What to work on: Scan the entries below and return each line that contains "effective".

Data records:

First-principles data

1. GaPdRu2Sc4 (R-3m), (11-20) face, t_film = 9.1 Å: WC density of states within about 0.2 eV of the Fermi level 0.687 states/eV per atom
2. Ca2Pt4ZnSn3 (P-4m2): AM05 density of states within about 0.4 eV of the Fermi level 0.516 states/eV per atom
3. Sc2RuAgC (P4/mmm): LDA density of states within about 0.4 eV of the Fermi level 0.538 states/eV per atom
4. Sr2Ru2As2N (C2/m), Sb substituting for As, 1 in 8: r²SCAN substitution energy 0.7 eV
5. Rh2NiAl3 (P4/mmm), neutral Ni vacancy, 24-atom cell, from the pure elements: r²SCAN+rVV10 defect formation energy 1.2 eV
6. Sn3Pd2Ca3 (C2/m): r²SCAN lowest optical phonon at the zone centre (negative if imaginary) 25.63 cm⁻¹
7. Zr2MnIn2S6 (C2/m), (010) face, t_film = 5.4 Å: r²SCAN+rVV10 (remark: not the ground state) largest spin moment on one atom 3.965 μB
8. chalcopyrite CdGeAs2 (I-42d), Mg_{Cd}, 1 in every 8 substituted: HSE06 theoretical widest gap near the Fermi level 0.587 eV, theoretical gap between filled and empty levels 0.587 eV [measured: undoped CdGeAs2 (chalcopyrite, I-42d): band gap = 0.53 eV (298 K)]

First-principles data

Compound  Case  Functional  Remark  O 1s binding energy shift without final-state effects, relative to the O average in the defect-free film [eV]  Initial-state O 1s core-level binding energy shift relative to the same atom in the defect-free structure [eV]
amorphous phase of InGaZnO4 (3 K/ps quench)  O atom (neighbours Ga at 1.86 Å (which has 4 O), Ga at 1.99 Å (5 O), In at 2.23 Å (5 O), In at 2.28 Å (5 O); 2.23 Å from the defect) at an O vacancy holding one H (charge -1; as H on metal; the missing O was bonded to 3 In; nearest metals In at 1.6 Å, In at 2.1 Å, In at 2.2 Å, Ga at 2.9 Å and Ga at 3.5 Å)  r2SCAN meta-GGA  not checked against measurements; a learned potential made the glass; metals trap two of the electrons, and in HSE06 such forms are almost never as stable as charge +1; without the cell's charged background, about 0.2 eV higher per unit of positive charge; with the core hole its sign may differ  0.32  0.55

DFT results

Calculations on IrPtO4 (Cmmm, no. 65) (uniaxial [100] strain of +1%) with GGA-PBE yield a maximum first-shell bond length around oxygen of 2.036 angstrom and an average strain perpendicular to the loading direction of -0.176 %.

DFT results

* C, N at a substitutional site (NC) in a sheet, under +1.5% of biaxial strain in its plane, 12.5% N: SCC-DFTB+LJ (tight binding) (remark: doubtful) total spin magnetic moment of the cell 0.000 Bohr magnetons, max. atomic spin moment m_s 0.000 Bohr magnetons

Simulation summary

We ran r2SCAN with HSE06 band edges on antisite platinum on the zinc sublattice (Pt_Zn) in ZnPtF6 (R-3, No. 148) (in the growth regime where the defect forms most readily) (remark: further charges may be stable) and found that its E_form at the VBM (q = +2) is -2.69 eV, its E_form at the VBM (q = +1) is -1.72 eV and its E_form at the VBM (q = 0) is 0.36 eV.

When TaPdTe5 (Cmcm, No. 63) is calculated with r2SCAN+rVV10, the interlayer distance in the bulk crystal is 6.80 Å and the d_min (interlayer, atom to atom) is 3.98 Å.

We ran r2SCAN with HSE06 band edges on lead substituting for bismuth (Pb_Bi) in Bi2Ge3O9 (P63/m, No. 176) and found that its number of unpaired electrons in the +1 charge state is 0.00, its number of unpaired electrons in the 0 charge state is 1 and its number of unpaired electrons in the -1 charge state is 0.00.

We ran r2SCAN+rVV10 on a random alloy of GaSb0.756As0.244 (F-43m) and found that its average Ga–Sb nearest-neighbor distance is 2.63 Å and its average Ga–As nearest-neighbor distance is 2.49 Å.

We ran r²SCAN on a (001) slab of Mo5SiB2 (T2) (terminated by a half layer of Si over 2 Mo) and found that its outward relaxation of surface Si atoms relative to the slab center is -0.03 Å.

We ran r2SCAN with HSE06 band edges on a missing oxygen atom (v_O) in Y6SeO12 (R-3, No. 148) (18f (0.04, 0.18, 0.89), at equilibrium with the competing phases the host would decompose into) (remark: further charges may be stable) and found that its formation energy with the Fermi level at midgap is 1.93 eV.

We ran r²SCAN on the (10-11) surface of MgGeF6 (R-3) (ending in half a plane of Mg over F, from the bulk band edges) and found that its ionization energy is 11.2 eV.

We ran r2SCAN with HSE06 band edges on S vacancy in Mg3ZnS4 (P-43m) (in the growth that favours it most) and found that its E_form at the VBM (q = +2) is -1.76 eV, its E_form at the VBM (q = +1) is 0.41 eV, its E_form at the VBM (q = 0) is 2.62 eV, its E_form at the VBM (q = -1) is 6.54 eV and its E_form at the VBM (q = -2) is 10.95 eV.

{"formula": "Ga2TeS", "sg": "R3m", "case": "sheet, 4 layers", "xc": "rev-vdW-DF2", "remark": "doubtful", "work function φ [eV]": 5.7}
{"formula": "TiNiSi₂", "sg": "Pmn2₁, No. 31", "case": "(100) slab, slab thickness = 7.6 Å", "xc": "PBEsol", "work function φ [eV]": 4.3}
{"formula": "ordered Zr₀.₅Ti₀.₅Se₂", "case": "2D sheet", "xc": "PBE", "work function φ [eV]": 5.3}
{"formula": "Ni₂InBi", "sg": "Pmn2₁, No. 31", "case": "(100) slab, slab thickness = 8.0 Å", "xc": "optB88-vdW", "work function φ [eV]": 4.2}
{"formula": "Fe2GeSi", "sg": "Pmn21", "case": "(010) surface, 11.0 Å film", "xc": "PBEsol", "work function φ [eV]": 4.8}
{"formula": "ordered Zr₀.₅Ti₀.₅Si", "case": "slab cut parallel to the (010) plane, film thickness ~14 Å, plane indexed on the ordered lattice", "xc": "PBE", "work function φ [eV]": 2.6}
{"formula": "Ti₂CN", "sg": "P4/mmm, No. 123", "case": "(110) slab, slab thickness = 10.7 Å", "xc": "PBE", "work function φ [eV]": 3.4}
{"formula": "η-AuSn₄", "sg": "Ccce, No. 68", "case": "(001) slab, slab thickness = 13.0 Å", "xc": "r²SCAN", "work function φ [eV]": 4.3}
{"formula": "ZrSnSe₂Te₂", "sg": "Pm, No. 6", "case": "2D sheet, 2-layer slab", "xc": "r²SCAN", "remark": "doubtful", "work function φ [eV]": 5.6}
{"formula": "B1 ZrC", "case": "(001) slab, slab thickness = 14.0 Å", "xc": "r2SCAN+rVV10", "work function φ [eV]": 4.1, "observed": "ZrC (Fm-3m): work function 3.8 eV"}
{"formula": "ScNbC2", "sg": "R-3m", "case": "(11-20) surface, 8.0 Å film", "xc": "r²SCAN", "work function φ [eV]": 3.8}
{"formula": "TaB", "case": "slab cut parallel to the (110) plane, ~11 Å thick, outermost Ta replaced by Nb", "xc": "PBEsol", "work function φ [eV]": 4.2}
{"formula": "1T-TiTe₂", "case": "2D sheet, 1-layer", "xc": "r²SCAN", "work function φ [eV]": 4.9, "observed": "TiTe2 (1T-CdI2 type, P-3m1): work function 5.5 eV ((001) face, very-low-energy electron diffraction)"}
{"formula": "CuO", "sg": "P42/mmc", "case": "(101) surface, 7.7 Å film", "xc": "RPBE", "work function φ [eV]": 5.3, "observed": "CuO (tenorite, C2/c): work function 5.3 eV"}
{"formula": "L12 PdCu₃", "case": "(111) slab, slab thickness = 6.4 Å", "xc": "PBE", "work function φ [eV]": 4.9}
{"formula": "ordered NiGe₀.₅Si₀.₅", "sg": "P2₁/m, No. 11", "case": "(010) slab, slab thickness = 3.4 Å", "xc": "PBEsol", "work function φ [eV]": 4.6}
{"formula": "Te-I", "case": "(101̄1) slab, slab thickness = 8.4 Å", "xc": "PBEsol+SOC", "remark": "doubtful", "work function φ [eV]": 4.6, "observed": "Te (hexagonal, P3121): work function 4.95 eV"}
{"formula": "HfZrCN", "sg": "P2₁/m, No. 11", "case": "(010) slab, slab thickness = 6.5 Å", "xc": "PBE", "work function φ [eV]": 3.3}
{"formula": "Pd2Si", "sg": "P-62m", "case": "(10-10) surface, 11.2 Å film", "xc": "PBEsol", "work function φ [eV]": 4.8, "observed": "Pd2Si (P-62m): work function 5.1 eV"}
{"formula": "MoP₂", "sg": "C2/m, No. 12", "case": "(100) slab, slab thickness = 3.7 Å", "xc": "PBE", "work function φ [eV]": 4.6}
{"formula": "Co", "case": "slab cut parallel to the (111) plane, ~8 Å thick, outermost Co replaced by Fe", "xc": "PBEsol", "work function φ [eV]": 5.3}
{"formula": "CoNiCuAl₃", "sg": "Amm2, No. 38", "case": "(010) slab, slab thickness = 6.1 Å", "xc": "vdW-DF-cx", "work function φ [eV]": 4.6}
{"formula": "rock-salt CdS", "sg": "Fm-3m", "case": "(110) surface, 5.7 Å film", "xc": "PBEsol", "work function φ [eV]": 4.9, "observed": "CdS (wurtzite, P63mc): work function 4.4 eV (n-type)"}
{"formula": "TaNb₂C₃", "sg": "Immm, No. 71", "case": "(001) slab, slab thickness = 14.3 Å", "xc": "PBE", "work function φ [eV]": 3.8}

Computed values

| Crystal | Space group | System | expt. | Functional | Volume [Å³ per atom] |
|---|---|---|---|---|---|
| TiTaNi6 | I4/mmm | non-spin-polarized | - | r2SCAN | 12 |
| KMnW2O8 | C2/c | - | - | r2SCAN | 17 |
| Ti4P3 | I-43d | - | volume 14.65 Å³/atom (diffraction) | r2SCAN | 15 |
| Ba4Pt2Bi | I-42d | - | - | r²SCAN+rVV10 | 35 |
| RbHf5N6 | P63/mmc | - | - | r2SCAN | 13 |
| Ti6Fe5In2 | Cmmm | - | - | PBEsol | 14 |
| K3Li4Ba4Zn4InF24 | P-43m | - | - | r2SCAN | 13 |
| Hf3CuBe5 | P-62m | - | - | r2SCAN | 13 |
| CsPtGa4Sn2 | P4/mmm | - | - | r2SCAN | 26 |
| CoNiB2 | Amm2 | - | - | r2SCAN | 8 |
| TiMnAl2 | P4/mmm | - | - | r2SCAN | 15 |
| NiPt2P6 | Pbca | - | - | r2SCAN | 15 |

Simulation summary

non-crystalline InGaZnO4 formed by cooling at 270 kelvin per picosecond, O atom (bonded to 1 In and 2 Ga; 2.88 Å from the defect) at an O vacancy (charge 0; the missing O was bonded to 2 In, 1 Ga and 1 Zn; nearest metals Ga at 1.5 Å, Zn at 2.2 Å, In at 2.3 Å, In at 2.8 Å and Ga at 3.3 Å) by LAK on r2SCAN geometries (remark: such values missed their lab check; a learned potential made the glass) -> ¹⁷O quadrupolar coupling constant C_Q 5.59 MHz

DFT results

tetragonal La₇GaBi₂N₂ (space group I4/mmm) by r2SCAN+rVV10 → lanthanum 5d density of states at the Fermi energy per eV per lanthanum atom 0.85, lanthanum 4f density of states at the Fermi energy per eV per lanthanum atom 0.11, gallium 4s density of states at the Fermi energy per eV per gallium atom 0.006, gallium 4p density of states at the Fermi energy per eV per gallium atom 0.35, bismuth 6s density of states at the Fermi energy per eV per bismuth atom 0.007, bismuth 6p density of states at the Fermi energy per eV per bismuth atom 0.14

Simulation summary

- aluminum orthoarsenate (AlAsO4) in I-4: HSE theoretical smallest valence-to-conduction band gap at the same k-point 6.510 eV
- LuGeNO2 in Imma, on the lattice of LaGeNO2: r²SCAN theoretical smallest valence-to-conduction band gap at the same k-point 1.142 eV
- MgIn2SnN4 in I-42m, keeping the MgGa2SnN4 lattice: evGW0@r2SCAN theoretical smallest valence-to-conduction band gap at the same k-point 1.892 eV
- Hg2Zn4S3Se3 in P3m1: PBEsol+D3 theoretical smallest valence-to-conduction band gap at the same k-point 0.405 eV
- RbCsSe in P4/nmm: SCAN theoretical smallest valence-to-conduction band gap at the same k-point 2.162 eV
- MoSnS4 in I-4: HSE theoretical smallest valence-to-conduction band gap at the same k-point 0.356 eV
- ordered Cs0.5RbK0.5S in P-4m2, under uniaxial strain of +1.2% in the [100] direction: HSE theoretical smallest valence-to-conduction band gap at the same k-point 2.914 eV
- TlAlPAs in P-4m2: HSE theoretical smallest valence-to-conduction band gap at the same k-point 0.892 eV
- ordered Ga0.75Al0.25N in I-42m, uniaxial [001] strain of -4.5%, laterally clamped: optB86b-vdW theoretical smallest valence-to-conduction band gap at the same k-point 2.590 eV; vs experiment: Ga0.75Al0.25N (alloy, P63mc): band gap 3.95 eV (film, 106 nm, 300 K, spectroscopic ellipsometry)
- β-barium fluorozirconate, biaxial ε_∥ = -1.5%, (001) plane: GW (G0W0@HSE06) theoretical smallest valence-to-conduction band gap at the same k-point 11.22 eV
- Ca2InSbO6 in C2/m, biaxial ε_∥ = +1.6%, (100) plane: HSE theoretical smallest valence-to-conduction band gap at the same k-point 3.831 eV; vs experiment: unstrained Ca2InSbO6 (P21/c): band gap 4.5 eV (powder, diffuse reflectance)
- TiGe2C3 in P63mc, keeping the TiSi2C3 lattice: GGA-PBEsol theoretical smallest valence-to-conduction band gap at the same k-point 1.669 eV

Simulation summary

| compound | space group | case | experiment | theory | remark | result |
|---|---|---|---|---|---|---|
| FeRu | P4/nmm | -1.5% biaxial strain in the (001) plane | - | PBEsol | - | density of states within about 0.2 eV of the Fermi energy 1.090 states/eV per atom; spin polarisation in the vicinity of the Fermi level -1.65 %; maximum local spin moment 2.245 Bohr magnetons; strain energy per atom 5.516 meV per atom; mean in-plane normal stress in the tension-positive convention -4.673 GPa |
| NbMoN2 | P3m1 | at 4 GPa | - | PBEsol | - | V/N 12.1 Å^3/atom |
| CdZnSSe | P3m1 | - | Cd0.5Zn0.5S0.5Se0.5 (wurtzite, P63mc): band gap 2.43 eV (film, 300 K, optical transmission) | GW (G0W0@PBE) | - | calculated band gap Eg 1.69 eV |
| CsPbF3 | I4/mcm | - | - | vdW-DF-cx | - | heat of formation -2.69 eV/atom |
| ordered PtS0.5Se1.5 | Cm | - | - | rev-vdW-DF2 | doubtful | density of states within about 0.2 eV of the Fermi energy 0.182 states/eV per atom |
| NiBr2 | - | 2D form | - | PBEsol+U | - | net magnetic moment μ 0.67 μ_B/atom |
| InAl2BAs4 | P3m1 | - | - | PET-OMat-S (machine-learned potential) | - | bulk modulus 67 GPa |
| NaNbO3 | R3m | - | NaNbO3 (Pbcm): band gap 3.4 eV (approximate typical value) | HSE06 | - | calculated band gap Eg 3.80 eV |
| ordered Mg0.125Zn0.875S | P3m1 | - | - | PBE | - | directionally averaged hole effective mass (harmonic mean) 0.465 m0 |
| In2GaAs3 | I-4m2 | - | - | PBE | doubtful | C44 36.21 GPa; Poisson's ratio νH in the Hill approximation 0.276; estimated Vickers hardness (empirical correlation) 4.118 GPa; polycrystalline longitudinal sound velocity 4.096 km s⁻¹; polycrystalline transverse sound velocity 2.279 km s⁻¹; Debye characteristic temperature from elastic data 249.9 K |
| Cs2CdSe2O6 | R-3m | -1.5% biaxial strain in the (10-10) plane | - | PBE | - | calculated minimum vertical band gap 4.179 eV |
| Mn2Au2P | Cccm | - | - | PBE | - | lattice parameter a 6.682 Å; b lattice parameter 7.836 Å; cell parameter along the c axis 6.329 Å |
| ordered HgS0.5Se0.5 | Cm | +2.4% biaxial strain in the (001) plane | - | PET-OMAD-S (machine-learned potential) | - | V/N 27.5 Å^3/atom |
| Ca5Ge3H | I4/mcm | +6.75% shear strain between [100] and [001] | - | PBE+D3(BJ) | doubtful | density of states within about 0.4 eV of the Fermi energy 0.416 states/eV per atom |
| Ca6BiPbN2 | Fm-3m | - | - | LDA | - | calculated band gap Eg 0.00 eV |
| Li4SnO4 | P-1 | - | - | PBEsol | - | electron effective mass 0.50 m0 |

Na2CuPS4 in No. 121; HSEsol; lowest zone-center optical phonon frequency (negative if imaginary): 71.15 cm^-1
CaLaCd2Si2 (calcium lanthanum cadmium silicide) in No. 44; HSE06 (remark: doubtful: the cell and its end members may not have kept one structure); enthalpy of mixing ΔH_mix from the P63/mmc end members LaCdSi and CaCdSi: 27.15 meV atom⁻¹
ordered GeS0.2Te0.8 in No. 12; SevenNet-l3i5 (machine-learned potential); volume per atom: 26 Å³ per atom
RhCuGa2 in I-4m2, on the lattice of CoCuGa2; GGA-PBEsol; DOS near EF (about ±0.2 eV): 0.226 states/eV per atom; average Fermi velocity: 8.282 10⁵ m/s
K2IClF2 in No. 107; LDA; max. Γ phonon freq. (computed cell): 366.6 cm^-1
MoB3 (molybdenum boride) in No. 166; HSE12s; lowest zone-center optical phonon frequency (negative if imaginary): 269.7 cm^-1
Mn2GaC (manganese gallium carbide) in No. 12; LDA; DOS near EF (about ±0.2 eV): 0.883 states/eV per atom; average Fermi velocity: 2.201 10⁵ m/s; spin polarisation near the Fermi level: -42.56 %; highest spin moment of any atom: 1.823 μ_B; vs measured: Mn2GaC (P63/mmc): ordered moment 1.51 μB (film, 150 nm, for Mn, 300 K, neutron diffraction)
w-BAs, (10-10) biaxial strain, ε = +1%; PET-OMat-S (machine-learned potential); elastic strain energy: 2.774 meV atom⁻¹; mean biaxial stress (tension positive): 3.139 GPa
hexagonal WSi2; MS-PBEl; volume per atom: 13 Å³ per atom; vs measured: WSi2 (I4/mmm): volume 13.48 Å³/atom (diffraction)
Sc2InAlN4 (scandium indium aluminum nitride) in No. 12; r2SCANh; computed smallest direct gap: 2.900 eV
intermetallic PdZn in No. 198; GGA-PBEsol; electron-phonon coupling strength λ: 0.369; electronic mean free path ℓ at 300 K: 8.243 nm
Bi2O2S in No. 164; r²SCAN; lowest zone-center optical phonon frequency (negative if imaginary): 66.84 cm^-1
intermetallic MoIr2Ga in No. 123; r²SCAN; DOS near EF (about ±0.2 eV): 0.383 states/eV per atom; average Fermi velocity: 6.059 10⁵ m/s; Drude plasma energy ħω_p averaged over directions: 5.891 eV; Drude ħω_p (ab-plane component): 5.832 eV; ωp ∥ c: 6.009 eV; orientationally averaged ρλ figure of merit: 12.27 10⁻¹⁶ Ω m²
Rb2SCl6 in No. 225, -0.5% strain applied along the [111] axis; HSE06+BSE; binding energy Eb of the lowest-energy direct exciton: 1.008 eV; lowest optically allowed excitonic transition energy: 2.415 eV
VZn3 in P63/mmc; LDA+SOC; magnetization M: 0.2 μB/atom
K2ScSbTeS3 in No. 6; GGA-PBEsol; bulk modulus K: 39 GPa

amorphous Si23.9Ca10.4Al3O62.7 was studied in DFT (r2SCAN) (remark: a learned potential made the glass), where its static dielectric constant equals 6.84.

amorphous SiCOH (atomic ratio Si:C:O:H = 10:36:10:44, density 2.088 g/cm³) was studied in DFT (r2SCAN) (remark: a learned potential made the glass), where its static dielectric constant equals 4.60.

Your response:
| ordered Mg0.125Zn0.875S | P3m1 | - | - | PBE | - | directionally averaged hole effective mass (harmonic mean) 0.465 m0 |
| Li4SnO4 | P-1 | - | - | PBEsol | - | electron effective mass 0.50 m0 |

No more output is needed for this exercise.